For
most of us the greatest obstacle to freedom is fear--the fear that we
are not secure and safe in God's love or this world. People who count things like the number of times "Fear not" appears in the Bible tell us that it
appears 365 times. One for every day of the week. God is
serious about this!
God
knows something about being human and the danger of fear. Fear breeds
violence. A fearful people are a violent people - always. Violence
turned inward is depression. Violence turned outward is oppression.

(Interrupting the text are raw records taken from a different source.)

crystal & symmetry & method & formation energy from the elements [eV/atom] \\
\hline
Ca$_{4}$NiS$_{6}$ (calcium nickel sulfide) & R$\bar{3}$c, no. 167 & DFT (PBEsol) & -1.55 \\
| compound | space group | case | theory | remark | net magnetic moment [μB/atom] | lab value |
|---|---|---|---|---|---|---|
| PbO-type ferrous telluride | - | - | r2SCAN+D4 | in its own antiferromagnetic order | 0.00 | - |
| CuSO₄·5H₂O | P1̄ | - | RPBE | it relaxed far from the starting structure | 0.05 | - |
| Sr₃Cr₂O₈ | R3̄m | - | BLYP | - | 0.15 | Sr3Cr2O8 (monoclinic, orbitally ordered, C2/c): saturation moment per atom 0.1515 μB (single crystal, in a saturating field, 1.5 K, pulsed high-field magnetisation) |
| gadolinium hexaboride | Pm3̄m | - | B3LYP | in its own antiferromagnetic order | 0.00 | - |
| monoclinic potassium ytterbium double tungstate | - | - | vdW-DF2 | in its own antiferromagnetic order | 0.00 | - |
| K₂Mn(SO₄)₂·2H₂O | P1̄ | - | r2SCANh | in its own antiferromagnetic order | 0.00 | - |
| 9R-barium ruthenium trioxide | R3̄m | - | vdW-DF-cx | - | 0.00 | BaRuO3 (3C cubic perovskite, Pm-3m): saturation moment per atom 0.16 μB |
| rock-salt samarium(II) telluride | Fm3̄m | valence configuration includes 4f | HSE | - | 3.00 | - |
| Heusler Mn2VAl | Fm-3m | - | revPBE+D3 | - | 0.50 | saturation moment per atom 0.475 μB (4.2 K, magnetisation) |
| CeCo₃B₂ | P6/mmm | - | HSEsol | - | 0.04 | - |
| Ba2Cu3O4Cl2 | I4/mmm | - | HSE06+D3 | - | 0.09 | - |
| manganese metagermanate | Pbca | - | revPBE | in its own antiferromagnetic order | 0.00 | - |
| NaCl-type ytterbium(III) phosphide | - | - | revTPSS | in its own antiferromagnetic order | 0.00 | - |
| dicalcium ferrite | Pnma | - | DFT-LDA | in its own antiferromagnetic order | 0.00 | - |
| CsCl-type HfRu | - | - | BLYP | - | 0.00 | - |
| tenorite (copper monoxide) | - | - | revPBE+D3 | - | 0.00 | - |
| L21 Pd₂TiIn | - | - | r2SCAN+D4 | - | 0.00 | - |
| Th₃Si₂ | P4/mbm | - | r2SCAN+D4 | - | 0.00 | - |
| BaV₆O₁₁ | P6₃/mmc | - | r2SCAN0 | - | 0.56 | - |
| MgNi₃C | Pm3̄m | - | r2SCAN0 | - | 0.18 | - |
| vanadyl molybdate | P4/n | - | PBE+U | in its own antiferromagnetic order | 0.00 | - |
| rubidium tetrachlorocuprate(II) | Cmce | - | HSE06+D3 | - | 0.14 | - |
| Ni2In-type MnPtGa | - | - | RPBE | in its own antiferromagnetic order | 0.00 | saturation moment per atom 0.8767 μB (Ni2In type, powder, 4 K, VSM magnetometry) |
| hcp elemental erbium | - | - | DFT-LDA | 4f moments left out | 0.00 | saturation moment per atom 9.1 μB (low-temperature saturation magnetization) |
| EuGa₂Se₄ | Fddd | - | r2SCAN0 | - | 0.00 | - |
| schreibersite (triiron phosphide) | - | - | PBE+D3 | - | 1.34 | saturation moment per atom 1.38 μB |
| EuIn₂As₂ | P6₃/mmc | - | r²SCAN | - | 1.40 | saturation moment per atom 1.4 μB (hexagonal, single crystal, in a saturating field, 5 K, SQUID magnetisation) |
| L10 platinum manganese | - | - | B3LYP | in its own antiferromagnetic order | 0.00 | - |
| Pd₂HfIn | Fm3̄m | - | r2SCAN+D3 | - | 0.00 | - |
| ErFeO3 | Pnma | - | r²SCAN | in its own antiferromagnetic order; 4f moments left out | 0.00 | - |
| NaYbS₂ | R3̄m | - | PBE0 | in its own antiferromagnetic order | 0.00 | saturation moment per atom 0.4 μB (in a saturating field, in the basal plane, high-field magnetization) |
| NaYbP2S6 | P-1 | - | revPBE | - | 0.10 | - |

r²SCAN+rVV10 run on rutile-type TiO2 with 2 substitutional Ca on the Ti sublattice and 2 vacancies on the O sublattice per 8-formula-unit cell, lowest arrangement found, stress-free, space group Ima2, the ideal rutile cell's axes a ≤ b (remark: not checked against measurements; the rutile cell is probably only metastable; the rutile cell is partly reconstructed) finished: a = 4.739 Å, lattice constant b = 4.739 Å, c = 3.204 Å, volume per formula unit = 35.44 Å3, max. cell-angle deviation from 90° = 9.9 °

Violence that is denied and unrecognized unhinges us from reality. Our
denials leave us dangerously detached from our own lives and the lives
of those who live at the margins, who easily become the scapegoats of what
we deny. As we come near the cross, our hearts become agitated with our
own complicity in the violence we are about to witness. We become
afraid.
There
are many ways to avoid seeing the cross for what it is. Oddly enough,
our theology, which is often accepted as sacred and therefore
unexamined, can be the most effective way of denying what we see. When
we look at Jesus on the cross we are not seeing the work an angry Father
visiting his wrath on the Son for our sins--though is a
popular interpretation of the atonement story.
But
from the start there has always been a more fundamental way of seeing
the cross, a simpler and more profound way, which grasps the truly
diabolical nature of violence. At the cross, in fact, we witness the
work of an angry humanity visiting its wrath on an innocent God. We are
looking into a mirror and seeing the bitter fruit of our own denied
fear.
No
wonder God says, "Fear not." God knows that a fearful humanity not only
does violence to itself, but ultimately to God. In Christ, God absorbs
this violence into Godself without retribution, and this supreme act of
divine love holds the key to human redemption. In this act of love, we
are released to relax into freedom from fear.